Leveraging anomaly detection for secure secrets management

Image generated with Adobe Firefly.

Secrets management platforms (SMPs) have become the industry standard for safeguarding sensitive data such as passwords, private keys, and other critical secrets. By centralizing and securing these assets, SMPs help prevent secret sprawl and reduce the exposure of credentials that can often be challenging to track and protect. However, since these platforms hold access keys to private services and systems, they are also attractive targets for malicious actors. For some organizations, this can put important infrastructure at stake, making it more essential than ever to secure these platforms.

To help strengthen our defenses, our security teams zero in on anomaly detection in secrets consumption based on access pattern modeling. We’ve worked on a project aimed at detecting irregularities that signal unauthorized access, which improved our defensive measures and contributes to Adobe’s overall security posture.

In this blog, we will provide an overview of this project and share how our findings can help enhance detection capabilities that better protect critical secrets in SMPs.

Defining Solution Requirements

SMPs are primarily intended to keep secrets safe; however, there are few mechanisms built into them that can help prevent unauthorized access to these secrets if an attacker gets their hands on a valid authentication token. At Adobe, we decided to build our own alerting mechanism that primarily would leverage deep knowledge of our unique infrastructure, including users, assets, and scope.

Given our dynamic and rapidly changing environment, we needed to build a solution that not only could help us achieve our goals but also could operate efficiently. Our work centered around a subset of security-related modeling challenges that fall into the following categories:

High Volume of Data: The solution must handle a significant volume of logs, which is typical for applications within large intranet infrastructures.
Resource-Efficient Computation: The approach would need to be efficient and minimally resource-intensive. Our method utilizes minimal computational resources compared to state-of-the-art deep learning models that rely on billions of parameters.
Mixed Numerical and Categorical Attributes: The solution must accommodate input data, such as SMP access logs, which contain both categorical and numerical values.
Skewed Numerical Ranges: Our solution must address the challenges posed by data with non-uniform variance, which could significantly impact the training of neural networks, whether they have a small or large number of parameters.

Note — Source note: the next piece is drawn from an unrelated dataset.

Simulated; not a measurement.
{"formula": "InAs", "space_group": "P6_3mc", "property": "point defect", "of": {"defect": "As on In's site"}, "method": {"name": "r²SCAN+rVV10 supercell at one k-point, searched from several starting structures in PBEsol, corrected for its size, and set against HSE06's band edges", "program": "VASP 6.6.1, with our DFT code for the band edges and the permittivity, and pydefect 0.10.1 for the correction", "known_error": "This sort of defect wasn't checked systematically, but donors' levels deeper than 0.1 eV were 0.4 eV from measured ones on average, and anion vacancies' 0.6 eV; formation energies were 0.5 eV off for Schottky and Frenkel pairs, nearly all in halides, and a like calculation of neutral oxygen vacancies was 0.8 eV off."}, "caution": "Some of these results are doubtful; see the notes after them.", "values": {"host_band_gap_eV": 0.47, "stable_charges": [2, 1, 0], "further_charges_may_be_stable": true, "transition_levels": [{"charges": "+2/+1", "above_valence_band_eV": 0.13, "below_conduction_band_eV": 0.34}, {"charges": "+1/0", "above_valence_band_eV": null, "below_conduction_band_eV": null}], "formation_energy_with_fermi_level_at_valence_band_top_eV": {"+2": 0.82, "+1": 0.95, "0": null}, "formation_energy_with_fermi_level_in_mid_gap_eV": 1.18, "growth_for_these_energies": {"favours_the_defect": "most", "chemical_potentials_from_elements_at_0_K_eV": {"As": 0.0, "In": -0.71}, "in_equilibrium_with": ["elemental As"]}, "opposite_growth": {"chemical_potentials_from_elements_at_0_K_eV": {"As": -0.71, "In": 0.0}, "in_equilibrium_with": ["elemental In"], "adds_to_formation_energy_eV": 1.41}, "unpaired_electrons": {"+2": 0, "+1": 1}}, "structure": {"cell": {"a": 4.291, "c": 7.054}, "sites": [["In", "2b", "1/3", "2/3", 0], ["As", "2b", "1/3", "2/3", 0.3743]], "relaxed_in": "r²SCAN+rVV10", "starting_structure": "a calculated one from the Open Quantum Materials Database"}, "ground_state": {"method": "r²SCAN+rVV10", "program": "our DFT code", "energy_above_hull_meV_per_atom": 7, "magnetic_order": "none"}, "notes_on_the_results": {"notes": ["Charges from +2 to −2 were calculated, in a supercell of 48 atoms whose images lie 11.1 Å apart. There, at one mean-value k-point, away from Γ, VASP relaxed 16 defect structures with PBEsol, and then, with r²SCAN+rVV10, the best at each charge that the defect held. A relaxation stops, often at its first step in the second functional, once it is predicted to gain under 4 meV more in the first or 8 meV in the second, and that gain is counted. One that runs out of steps may have up to 50 meV left. The size correction (after Kumagai and Oba) uses a static permittivity of 13.1 to 14.5 by axis, from our DFT code's perturbation theory with r²SCAN. That functional gives this crystal a direct gap of only 0.21 eV, so the permittivity is a rough one, from a coarse k-mesh that avoids the points of high symmetry.", "Aligned by the mean electrostatic potential, HSE06's valence-band top lies 0.14 eV below r²SCAN+rVV10's, and its conduction-band bottom 0.15 eV above r²SCAN+rVV10's, whose gap is 0.18 eV with the supercell's settings. Unless it is said below, a deep level stays put while those edges move, so its depth changes by that edge's shift.", "The level (+1/0) isn't given: a further electron may well be held like the one before it, but this method can't show how deeply. It isn't known whether the defect can turn negative.", "At a charge of +2, it has 4 As at 2.48 to 2.51 Å, where In had 4 As at 2.63 Å. At a charge of +1, with one unpaired electron and 78% of the atoms' spin on five As, it has 4 As at 2.54 to 2.58 Å, where In had 4 As at 2.63 Å.", "That near the valence-band top, and at so high a charge, (+2/+1) may not lie in the gap at all, given the error of the correction for the cell's size. Not every starting structure settled in the search for a distortion that traps an electron at a charge of +2, so a lower state at a charge of +1 may have been missed.", "These further numbers aren't settled. By r²SCAN+rVV10's own states, at +2, +1, 0, −1 and −2, (+1/0) lies 0.02 eV inside the conduction band.", "These numbers aren't settled, and are only for information. With the Fermi level at the valence-band top, the formation energy came out at 1.41 eV or less at a charge of 0 and 4.39 eV at −2. A bound isn't a run's energy, but that of the next charge with a weakly bound carrier added.", "With the Fermi level at the valence-band top, the formation energy is 2.85 eV at a charge of −1. By these runs that charge is never stable, and in a larger cell the defect may not keep it.", "The level (+2/+1) lies inside r²SCAN's own valence band, and would leave the gap if it moved with that edge to HSE06's. Only the nearest neighbours are listed, so longer bonds may be left out.", "The remaining notes are on the crystal's structure and ground state.", "The crystal lies 7 meV per atom above another structure of this formula, a measured one (COD 1537448) in space group F-43m.", "In r²SCAN+rVV10, a gap as narrow as this crystal's is often half the real one, or less."]}, "run_times": {"this_property": ["Our DFT code, r²SCAN single point, 2 runs (4 atoms): 6 s (108 k-points) and 10 s (486 k-points) on 4 vCPUs (Intel Xeon).", "Our DFT code, r²SCAN single point with band energies, 3 runs (4 atoms): from 6 s (245 k-points, bands at 3 k-points) to 14 s (245 k-points, bands at 112 k-points) on 4 vCPUs, summing to 28 s.", "Our DFT code, HSE06 single point (4 atoms, 196 k-points): 16 s on 16 vCPUs (AMD EPYC).", "Our DFT code, HSE06 single point with band energies (4 atoms, 196 k-points, bands at 3 k-points): 43 s on 16 vCPUs (AMD EPYC).", "Our DFT code, r²SCAN DFPT permittivity and Born charges with their ground state (4 atoms, 75 k-points): 95 s on 4 vCPUs (AMD EPYC).", "Our DFT code, r²SCAN DFPT Γ-point phonons with their ground state (4 atoms, 75 k-points): 3.8 min on 4 vCPUs (AMD EPYC).", "pydefect, finite-size charge corrections, 15 runs: 2 s each on 4 vCPUs (Intel Xeon), summing to 30 s.", "Its runs, timed or not, include those on the perfect crystal, and any on an element, but not those behind its hull of competing phases."]}}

To address these challenges, we implemented a methodology that would:

Preprocess the Dataset: We enhanced the dataset by adding time-lag features, such as time of day and day of the week.
Build a Statistical/Neural Model: We developed a predictive model of normal behavior that incorporated time-lag features and other multinomial data.
Evaluate Actual Behavior Against Predictions: We utilized the prediction model to determine whether actual behavior deviates significantly from the expected outcomes.

Data Transformation and Aggregation

As a part of our solution, we created models of normal behavior and assessed how much an observed behavior diverged from the normal behavior. In doing so, our approach targeted attacker behavior and modeled read and list operations based on both categorical and numerical attributes.

SMPs typically log each operation by capturing key details such as event time, status, requested secret, and operation type (read, create, update, delete, list). While these details are generally applicable, our constraints specify that the secret is retrieved using a combination of categorical values, typically involving attributes such as customer, namespace, and path. This information was instrumental in allowing us to perform our analysis and anomaly detection.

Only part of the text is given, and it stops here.